* What is required: Look below for the lines from the one with "illumination 22 % \\" to the one with "spectrum 12 % \\", and copy exactly those lines, both ends included.

━━━━━ Given records

First-principles data

formula & symmetry & case & functional & result \\
\hline
PbNbS$_{2}$ & P6$_{3}$/mmc, No. 194 & pH: 7 & a Pourbaix diagram (r2SCAN, with tabulated energies of ions and oxides) & Pourbaix decomposition energy at pH 7 and 1.23 V 5.25 eV atom⁻¹; proportion of atoms other than O and H forming aqueous or gaseous species at 1.23 V and pH 7 50 %; Pilling–Bedworth ratio for the O-containing solids formed at pH 7 and 1.23 V 1.0 \\
Na$_{3}$AuS$_{2}$ & R$\bar{3}$c, No. 167 & - & DFT-r2SCAN & ε$_{∞}$ 4.04 \\
CsBeAs & P63/mmc & - & r2SCAN+rVV10 & magnetic moment per atom 0.0 μ_B/atom \\
LiBiSb$_{2}$ & P$\bar{3}$m1, No. 164 & - & DFT-r2SCAN & computed band gap 0.0 eV \\
PdPo$_{3}$Te$_{2}$ & P$\bar{3}$m1, No. 164 & - & DFT-r2SCAN & flat-surface absorptance averaged over the solar spectrum 19 %; plasmonic figure of merit −ε′/ε″ at 532 nm 1.50; reflectance at 532 nm 78 %; light transmittance τ$_{v}$ of a layer of thickness 10 nm under daylight illumination 22 % \\
Li3Fe2O5 & C2/m & - & DFT-r2SCAN & cell volume per atom 8 Å³ per atom \\
Au$_{2}$HgAs$_{2}$ & Cmcm, No. 63 & - & r2SCAN+rVV10 & computed band gap 0.2 eV \\
KGeBrF$_{2}$ & P2$_{1}$, No. 4 & - & r2SCAN+rVV10 & maximum zone-center phonon frequency without the nonanalytic correction 545 cm^-1; differential Raman cross-section per unit volume of the most intense peak between 120 and 400 cm⁻¹ 49.6 10⁻⁹ per cm and steradian; differential Raman cross-section per unit volume summed over all non-LO lines between 120 and 400 cm⁻¹ 149.0 10⁻⁹ per cm and steradian; integrated intensity of the strongest Raman peak between 120 and 400 cm⁻¹ relative to the whole spectrum 12 % \\
alpha-B$_{2}$O$_{3}$ & - & - & DFT-r2SCAN & four-phonon scattering rate of heat-carrying phonons normalized to their total rate at 300 K (Boltzmann equation, r2SCAN functional) 13 % \\
KAg$_{3}$Se$_{2}$ & C2/m, No. 12 & - & DFT-HSE06 & computed direct gap E$_{g}$^dir 0.85 eV \\
Li$_{5}$BCH$_{2}$ & P$\bar{6}$m2, No. 187 & - & DFT-r2SCAN & heat of formation -0.3 eV atom⁻¹ \\
Au$_{2}$ZnP$_{5}$ & F$\bar{4}$3m, No. 216 & - & a learned potential, quasi-harmonic to first order, on a structure that the potential relaxed and DFT didn't & direction-averaged linear CTE at 300 K (MLIP) 13.5 ppm/K; mean linear thermal expansion coefficient from 300 to 1000 K predicted by a machine-learning potential 14.3 ppm/K; Grüneisen γ (300 K, ML potential) 2.08; thermal pressure coefficient at 300 K from a machine-learning potential 4.21 MPa/K; lattice thermal expansion coefficient (1/a)(da/dT) at 300 K with an ML potential 13.5 ppm/K; linear thermal expansion coefficient along the b axis at 300 K from a machine-learned potential 13.5 ppm/K \\
CrB-type TiB & - & - & DFT-PBEsol & αK_T (PBEsol, 300 K) 3.69 MPa/K \\
K$_{2}$HgTiO$_{4}$ & Amm2, No. 38 & - & DFT-r2SCAN & maximum thickness-mode coupling k_t² for longitudinal bulk acoustic waves 46.1 %; maximum longitudinal piezoelectric stress coefficient 2.02 C m⁻²; hydrostatic charge constant (d$_{h}$) 23.0 pC/N; minimum principal piezoelectric strain coefficient for a field along the polar axis -4.3 pC/N; maximum thickness-shear mode (TSM) coupling k² 96.5 % \\
Ba$_{6}$N$_{3}$H$_{2}$I & P$\bar{3}$m1, No. 164 & - & r2SCAN+rVV10 & density 5.28 g cm⁻³; energy relative to the most stable decomposition products 19 meV atom⁻¹; cohesive energy of the solid 3.73 eV atom⁻¹ \\
CuScSe$_{2}$ & P3m1, No. 156 & - & HSE06+D3 & cell volume per atom 20 Å³ per atom \\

Computed values

At the r2SCAN+rVV10 with HSE06 band edges level, Bi₂Al₄O₉(001) with a SrO(100) overlayer shows a valence band offset Ev(SrO) − Ev(Bi₂Al₄O₉) of 0.0139 eV and a conduction band offset Ec(SrO) − Ec(Bi₂Al₄O₉) of 0.929 eV.
According to r2SCAN+rVV10, LaMg(110) on Hf(0001), fit 4 has a work of separation per unit area of 2.56 J m-2, a minimum distance across the interface d_min of 2.98 angstrom and a ΔΦ (LaMg relative to Hf) of -1.23 eV.
At the r²SCAN level, amorphous Y0.7Ti0.3O1.65 on GaN (remark: a learned potential made the glass) shows a dielectric layer mass density of 4.67 g/cm3 and an electronic dielectric constant of the gate insulator of 4.08.
According to r2SCAN+rVV10, Fm-3m HoTe(100) on I4/mcm Ta2Si(112) has a work of separation per unit area of 2.04 J m-2, a minimum distance across the interface d_min of 2.75 angstrom and a ΔΦ (HoTe relative to Ta₂Si) of -0.812 eV.
According to a dielectric-dependent hybrid + SOC, the β-Ga₀.₅Al₁.₅O₃/β-Ga₀.₇₅Al₁.₂₅O₃ interface, pseudomorphic on β-AlGaO₃(010) has a conduction band offset Ec(β-Ga0.75Al1.25O3) − Ec(β-Ga0.5Al1.5O3) of -0.183 eV, a theoretical energy gap of β-Ga0.5Al1.5O3 of 6.93 eV and a theoretical energy gap of β-Ga0.75Al1.25O3 of 6.67 eV.
At the r2SCAN+rVV10 with HSE06 band edges level, Rb₂PbCl₆(111) with an InSe(0001) (P6₃/mmc) overlayer shows a valence band offset Ev(InSe) − Ev(Rb₂PbCl₆) of 1.97 eV and a conduction band offset Ec(InSe) − Ec(Rb₂PbCl₆) of 0.815 eV.
At the r2SCAN+rVV10 level, AgScO₂(0001) on PtF₄(110) shows a work of separation per unit area of 1.42 J m-2, a minimum distance across the interface d_min of 2.27 angstrom and a dipole-induced potential shift at the interface of -3.55 eV.
According to r2SCAN+rVV10, Ba₂CaWO₆(110) on BaSnO₃(100), fit 2 has a work of separation per unit area of 3.00 J m-2, a minimum distance across the interface d_min of 1.98 angstrom and a dipole-induced potential shift at the interface of -1.91 eV.
At the r²SCAN level, η-Hf₃N₂ [R3̄m] shows a formation energy per atom of -1.64 eV per atom.
According to DD-RSH-CAM with spin-orbit coupling, Na₂Cd₃Cl₈ [R3̄m] has a theoretical band gap Eg of 7.14 eV.
According to r2SCAN+rVV10 with HSE06 band edges, NbIr₃(111) on top of AlPO₄(0001) (remark: this method failed a lab check: a barrier's change between two metals on one substrate) has an Ec − EF at the interface of 2.82 eV and an EF − Ev at the interface of 5.02 eV.
According to r2SCAN with hybrid band edges, amorphous Sc0.8Nb0.2O1.7 on GaN (remark: a learned potential made the glass) has a valence band offset Ev(GaN) − Ev(Sc₀.₈Nb₀.₂O₁.₇) of 1.03 eV.
At the r²SCAN level, Mg2TaN3 [Cmc21] shows a volume per atom of 13.2 Å^3/atom.
At the r²SCAN level, ZrFe₆Ga₆ [Immm] shows a ρ of 7.75 g/cm3, a decomposition energy (negative if stable) of -27 meV atom⁻¹, an atomization energy per atom of 4.17 eV per atom and a DOS(EF) of 0.37 per eV per atom.
According to r2SCAN+rVV10 with HSE06 band edges, P21/c Ca3WO6(010) on Fd-3m Ge(110), fit 3 has a valence band offset Ev(Ca₃WO₆) − Ev(Ge) of -4.23 eV and a conduction band offset Ec(Ca₃WO₆) − Ec(Ge) of -0.284 eV.
At the r2SCAN+rVV10 level, Sb(0001) bonded to SnO₂(100) (remark: this method failed a lab check: a work of adhesion's change between two substrates) shows an interface separation energy of 0.420 J m-2 and an effective work of adhesion min(W_sep, 2γ_metal) of 0.419 J m-2.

━━━━━━━━━━

* Task answer:
PdPo$_{3}$Te$_{2}$ & P$\bar{3}$m1, No. 164 & - & DFT-r2SCAN & flat-surface absorptance averaged over the solar spectrum 19 %; plasmonic figure of merit −ε′/ε″ at 532 nm 1.50; reflectance at 532 nm 78 %; light transmittance τ$_{v}$ of a layer of thickness 10 nm under daylight illumination 22 % \\
Li3Fe2O5 & C2/m & - & DFT-r2SCAN & cell volume per atom 8 Å³ per atom \\
Au$_{2}$HgAs$_{2}$ & Cmcm, No. 63 & - & r2SCAN+rVV10 & computed band gap 0.2 eV \\
KGeBrF$_{2}$ & P2$_{1}$, No. 4 & - & r2SCAN+rVV10 & maximum zone-center phonon frequency without the nonanalytic correction 545 cm^-1; differential Raman cross-section per unit volume of the most intense peak between 120 and 400 cm⁻¹ 49.6 10⁻⁹ per cm and steradian; differential Raman cross-section per unit volume summed over all non-LO lines between 120 and 400 cm⁻¹ 149.0 10⁻⁹ per cm and steradian; integrated intensity of the strongest Raman peak between 120 and 400 cm⁻¹ relative to the whole spectrum 12 % \\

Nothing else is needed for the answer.